The papers by Nicholas Sambanis and Carol Graham not only are very interesting but also raise some very important questions, and it makes sense that the two were paired together in the session. Sambanis discusses the quite complicated relationship between economic status and political violence. Many high-income countries are stable democracies, but the relationship between income and stability seems much more complicated among lower-income countries. For example, although civil war seems to decline as income rises, that is not necessarily the case for terrorism. Obviously, the September 11 hijackers were not poor or uneducated.

Carol Graham looks at the relationship between income mobility and satisfaction, or happiness, within countries. She finds some expected relationships but also discovers a large group of frustrated achievers who, though having apparently risen in socioeconomic status, express unhappiness and sometimes discontent with democracy.

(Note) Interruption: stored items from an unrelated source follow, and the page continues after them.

Relaxed structures: Au3Ag4In2

In Au3Ag4In2, every Ag atom was replaced by Ni or Cu. Each began in the structure of Au3Ag4In2, and the atoms and the lattice relaxed within its symmetry.

Au3Ag4In2 (C2/m), relaxed in vdW-DF3-opt2 (Quantum ESPRESSO):
{"group": "C2/m", "cell": {"a": 9.579, "b": 4.144, "c": 8.878, "beta": 111.5}, "sites": [["Ag", "4i", 0.0039, 0, 0.6666], ["Ag", "4i", 0.1672, 0.5, 0.891], ["Au", "2a", 0, 0, 0], ["Au", "4i", 0.1643, 0.5, 0.5555], ["In", "4i", 0.1667, 0.5, 0.2268]]}

Au3Ag4In2 (C2/m), relaxed in HSE06 (our DFT code):
{"group": "C2/m", "cell": {"a": 9.639, "b": 4.163, "c": 8.912, "beta": 111.9}, "sites": [["Ag", "4i", 0.0037, 0, 0.6664], ["Ag", "4i", 0.1673, 0.5, 0.8906], ["Au", "2a", 0, 0, 0], ["Au", "4i", 0.1645, 0.5, 0.5547], ["In", "4i", 0.1669, 0.5, 0.2271]]}

Au3Ni4In2 (C2/m), relaxed in vdW-DF3-opt2 (Quantum ESPRESSO):
{"group": "C2/m", "cell": {"a": 8.01, "b": 4.121, "c": 8.196, "beta": 98.34}, "sites": [["Au", "2a", 0, 0, 0], ["Au", "4i", 0.1642, 0.5, 0.5699], ["In", "4i", 0.1675, 0.5, 0.2175], ["Ni", "4i", 0.0001, 0, 0.3299], ["Ni", "4i", 0.1673, 0.5, 0.8956]]}

Au3Cu4In2 (C2/m), unstable to distortion according to a learned potential, relaxed in vdW-DF3-opt2 (Quantum ESPRESSO):
{"group": "C2/m", "cell": {"a": 8.427, "b": 4.138, "c": 8.272, "beta": 102.32}, "sites": [["Au", "2a", 0, 0, 0], ["Au", "4i", 0.1656, 0.5, 0.5723], ["Cu", "4i", 0.0006, 0, 0.3397], ["Cu", "4i", 0.1694, 0.5, 0.8966], ["In", "4i", 0.1648, 0.5, 0.221]]}

Au3Cu4In2 (C2/m), unstable to distortion according to a learned potential, relaxed in r2SCAN (our DFT code):
{"group": "C2/m", "cell": {"a": 8.525, "b": 4.091, "c": 8.314, "beta": 103.7}, "sites": [["Au", "2a", 0, 0, 0], ["Au", "4i", 0.1649, 0.5, 0.5706], ["Cu", "4i", 0.0001, 0, 0.338], ["Cu", "4i", 0.1687, 0.5, 0.8951], ["In", "4i", 0.1656, 0.5, 0.2205]]}

Au3Cu4In2 (C2/m), unstable to distortion according to a learned potential, relaxed in HSE06 (our DFT code):
{"group": "C2/m", "cell": {"a": 8.631, "b": 4.103, "c": 8.366, "beta": 104.36}, "sites": [["Au", "2a", 0, 0, 0], ["Au", "4i", 0.1647, 0.5, 0.5673], ["Cu", "4i", 0.0001, 0, 0.6623], ["Cu", "4i", 0.1678, 0.5, 0.8933], ["In", "4i", 0.1666, 0.5, 0.2206]]}

Au3Cu4In2 (C2/m), held on the lattice of Au3Ag4In2, relaxed in PBEsol (our DFT code):
{"group": "C2/m", "cell": {"a": 9.468, "b": 4.095, "c": 8.799, "beta": 111.12}, "sites": [["Au", "2a", 0, 0, 0], ["Au", "4i", 0.1589, 0.5, 0.5586], ["Cu", "4i", 0.0096, 0, 0.6632], ["Cu", "4i", 0.1704, 0.5, 0.8939], ["In", "4i", 0.1655, 0.5, 0.2232]]}

Au3Cu4In2 (C2/m), held on the lattice of Au3Ag4In2, relaxed in vdW-DF3-opt2 (Quantum ESPRESSO):
{"group": "C2/m", "cell": {"a": 9.58, "b": 4.143, "c": 8.879, "beta": 111.5}, "sites": [["Au", "2a", 0, 0, 0], ["Au", "4i", 0.1588, 0.5, 0.5604], ["Cu", "4i", 0.014, 0, 0.6653], ["Cu", "4i", 0.1721, 0.5, 0.8944], ["In", "4i", 0.1625, 0.5, 0.2243]]}

Au3Cu4In2 (C2/m), held on the lattice of Au3Ag4In2, relaxed in HSE06 (our DFT code):
{"group": "C2/m", "cell": {"a": 9.641, "b": 4.159, "c": 8.916, "beta": 111.88}, "sites": [["Au", "2a", 0, 0, 0], ["Au", "4i", 0.158, 0.5, 0.5571], ["Cu", "4i", 0.0082, 0, 0.6629], ["Cu", "4i", 0.1715, 0.5, 0.8922], ["In", "4i", 0.1659, 0.5, 0.2244]]}

Relaxed structures: NbC

The outermost plane of Nb on both faces of a (110) film of NbC was replaced by Ti, V or W. The film has 16 atoms in its cell. They relaxed, at the in-plane lattice that an earlier step gave it.

A (110) film of NbC, about 13 Å thick, relaxed in PBEsol (VASP):
16
Lattice="3.1452 0 0 0 4.448 0 0 0 23.9995" pbc="T T F"
C 1.573 0 6.503
Nb 1.573 2.224 6.685
Nb 0 0 8.008
C 0 2.224 8.044
C 1.573 0 9.655
Nb 1.573 2.224 9.655
Nb 0 0 11.211
C 0 2.224 11.207
C 1.573 0 12.792
Nb 1.573 2.224 12.788
Nb 0 0 14.345
C 0 2.224 14.344
C 1.573 0 15.955
Nb 1.573 2.224 15.992
Nb 0 0 17.314
C 0 2.224 17.496

A (110) film of NbC, about 13 Å thick, with Ti for the outermost Nb, relaxed in PBEsol (VASP):
16
Lattice="3.1452 0 0 0 4.448 0 0 0 23.9927" pbc="T T F"
C 1.573 0 6.582
Ti 1.573 2.224 6.721
Nb 0 0 7.976
C 0 2.224 8.018
C 1.573 0 9.66
Nb 1.573 2.224 9.657
Nb 0 0 11.221
C 0 2.224 11.21
C 1.573 0 12.783
Nb 1.573 2.224 12.772
Nb 0 0 14.336
C 0 2.224 14.332
C 1.573 0 15.974
Nb 1.573 2.224 16.017
Ti 0 0 17.271
C 0 2.224 17.411

A (110) film of NbC, about 13 Å thick, with V for the outermost Nb, relaxed in PBEsol (VASP):
16
Lattice="3.1452 0 0 0 4.448 0 0 0 23.9927" pbc="T T F"
C 1.573 0 6.584
V 1.573 2.224 6.829
Nb 0 0 7.966
C 0 2.224 8.008
C 1.573 0 9.671
Nb 1.573 2.224 9.657
Nb 0 0 11.212
C 0 2.224 11.204
C 1.573 0 12.789
Nb 1.573 2.224 12.78
Nb 0 0 14.335
C 0 2.224 14.322
C 1.573 0 15.984
Nb 1.573 2.224 16.027
V 0 0 17.164
C 0 2.224 17.409

A (110) film of NbC, about 13 Å thick, with W for the outermost Nb, relaxed in PBEsol (VASP):
16
Lattice="3.1452 0 0 0 4.448 0 0 0 23.9927" pbc="T T F"
C 1.573 0 6.484
W 1.573 2.224 6.754
Nb 0 0 7.993
C 0 2.224 8.035
C 1.573 0 9.654
Nb 1.573 2.224 9.657
Nb 0 0 11.204
C 0 2.224 11.193
C 1.573 0 12.8
Nb 1.573 2.224 12.789
Nb 0 0 14.336
C 0 2.224 14.339
C 1.573 0 15.958
Nb 1.573 2.224 16
W 0 0 17.238
C 0 2.224 17.509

I will discuss Sambanis's work first. I have mixed views about the idea that state capacity is critical to avoiding violence. On the one hand, it has a lot of intuitive appeal. For example, the Kenyan state functions much more effectively than Zaire did. Soldiers follow orders in Kenya and put down rebellion when instructed to do so. This presumably has something to do with Kenya's relative stability. However, that type of explanation risks being circular: How does one know that the state capacity is high? Because the state maintains law and order.

The idea of looking at regional inequality or inequality between other salient groups is a very good one. What matters for violence may not be the variance of [End Page 212] income in society but rather the inequality between different ethnic groups or religious groups or geographic areas.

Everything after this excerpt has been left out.